GIST College Professor Chi-Ok Hwang
publishes SCI-level paper with his undergraduate students

GIST College professor and his students develop a new off-centered
"Walk-on-Sphere" (WOS) algorithm to replace the previous WOS algorithm
for improved diffusion Monte Carlo methods

1
(From left) GIST College students Sungpyo Hong, Jinwoo Kim, and Professor Chi-Ok Hwang

GIST College Professor Chi-Ok Hwang has published a SCI-level paper with two undergraduate students, senior Sungpyo Hong who is majoring in physics and sophomore Jinwoo Kim who is in the general studies program. Their paper entitled "Off-centered "Walk-on-Spheres" (WOS) algorithm" was published online in the Journal of Computational Physics on October 8, 2015.

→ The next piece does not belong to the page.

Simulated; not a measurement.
{"formula": "Nb3Br8", "space_group": "R-3m", "property": "the optical frequencies, with the atoms that move in each", "method": {"name": "lattice dynamics at Γ, starting from the crystal as relaxed in PBEsol", "program": "our DFT code", "run_in": "PBEsol", "as_run": ["Our DFT code calculated the vibrations at Γ by perturbation theory in PBEsol, for the relaxed crystal."], "in_general": "The harmonic frequencies at the zone centre of the primitive cell are calculated in the ground state's own method and magnetic order, for a metal or an insulator. They leave out the longitudinal shift, anharmonicity and the rest of the zone, so they can't show that a crystal is stable. Against 15 or more crystals' measurements, r²SCAN's and HSE06's highest frequency was typically 2 or 3% off, more if soft. Our DFT code gives the force constants, or VASP the forces on displaced atoms, from which our own scripts take them. The scripts impose the crystal's symmetry and the acoustic sum rule, and find the modes."}, "notes": ["Our DFT code calculated the vibrations at Γ by perturbation theory in PBEsol, for the relaxed crystal."], "caution": "Some of these results are doubtful; see the notes after them.", "structure": {"cell": {"a": 7.027, "c": 39.566}, "sites": [["Nb", "18h", 0.1355, 0.8645, 0.4164], ["Br", "6c", 0, 0, 0.2153], ["Br", "6c", 0, 0, 0.3671], ["Br", "18h", 0.1639, 0.8361, 0.953], ["Br", "18h", 0.1658, 0.8342, 0.5396]], "relaxed_in": "PBEsol", "starting_structure": "a measured one from the Crystallography Open Database"}, "values": {"lowest_optical_vibration_at_Γ_in_cm⁻¹": 15, "highest_vibration_at_Γ_without_the_longitudinal_shift_in_cm⁻¹": 310}, "notes_on_the_results": {"notes": ["Optical vibrations at Γ in cm⁻¹, each with the element that has the largest share of its kinetic energy: 15 (×2, 68% Br), 31 (69% Br), 67 (×2, 99% Br), 68 (×2, 99% Br), 82 (×2, 90% Br), 84 (×2, 90% Br), 87 (72% Br), 89 (72% Br), 115 (97% Br), 117 (97% Br), 117 (×2, 83% Br), 120 (×2, 85% Br), 121 (100% Br), 123 (100% Br), 132 (×2, 90% Br), 133 (×2, 90% Br), 140 (94% Br), 141 (93% Br), 143 (100% Br), 143 (100% Br), 145 (×2, 95% Br), 145 (×2, 95% Br), 160 (×2, 89% Br), 161 (×2, 87% Br), 167 (96% Br), 167 (96% Br), 180 (×2, 96% Br), 180 (×2, 96% Br), 194 (86% Br), 199 (88% Br), 207 (×2, 65% Nb), 208 (×2, 64% Nb), 220 (72% Nb), 221 (72% Nb), 252 (×2, 78% Nb), 252 (×2, 77% Nb), 276 (80% Nb), 277 (82% Nb), 284 (×2, 69% Nb), 285 (×2, 69% Nb), 304 (61% Nb), 310 (61% Nb). In a polar crystal these are the transverse frequencies.", "The lowest frequency is too near zero to tell whether the crystal would distort, since for such a vibration a real one under 20 cm⁻¹ can't be told from an imaginary one.", "Each element's frequency in cm⁻¹, if one of its atoms moved in every primitive cell, all in step, with the other atoms held, as a root mean square over sites and directions: Nb 224 and Br 149. The root mean square of all the frequencies at Γ, with the three acoustic ones as zero, is 172 cm⁻¹."], "on_the_method": {"caveats": ["The lowest frequency is too near zero to tell whether the crystal would distort, since for such a vibration a real one under 20 cm⁻¹ can't be told from an imaginary one."]}}, "run_times": {"this_calculation": ["Our DFT code, PBEsol DFPT Γ-point phonons with their ground state (22 atoms, 196 k-points): 68 min on 16 vCPUs (AMD EPYC)."]}}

Their research introduced a more efficient off-centered WOS to replace the WOS algorithm. The WOS algorithm is the simplest and most efficient class of diffusion Monte Carlo algorithms knows as the Green"s function based first-passage methods, which as the most general diffusion methods of all the diffusion Monte Carlo methods. Monte Carlo methods obtains numerical results through repeated random samplings, and these methods are often used in situations where other mathematical methods prove to be impossible or inadequate.

Professor Hwang and his students based their off-centered WOS approach on the isomorphism between the electrostatic Poisson problem and the corresponding diffusion motion expectation of the first-passage by simulating the Brownian motion (random walks) corresponding to the Laplace differential operator. They then analyzed the ε-error of their off-center WOS approach to the WOS algorithm and found that their approach to be more efficient because the probability of being terminated in the ε layer is higher. Therefore, their off-centered WOS algorithm uses a much lower average number of random diffusion jumps for all ε layers, which results in greater computational efficiency.

As Professor Hwang noted: "The development of this new off-centered WOS algorithm can replace the older WOS algorithm because the improved efficiency will help promulgate the Monte Carlo methods to other areas and applications. Thanks to the curiosity and passion of my undergraduate students who asked minor but important questions, we were able to research this idea with good results."

Their research was supported by the Basic Science Research Program through the National Research Foundation of Korea funded by the Ministry of Education, Science and Technology and by the PLSI supercomputing resources of the Korea Institute of Science and Technology Information.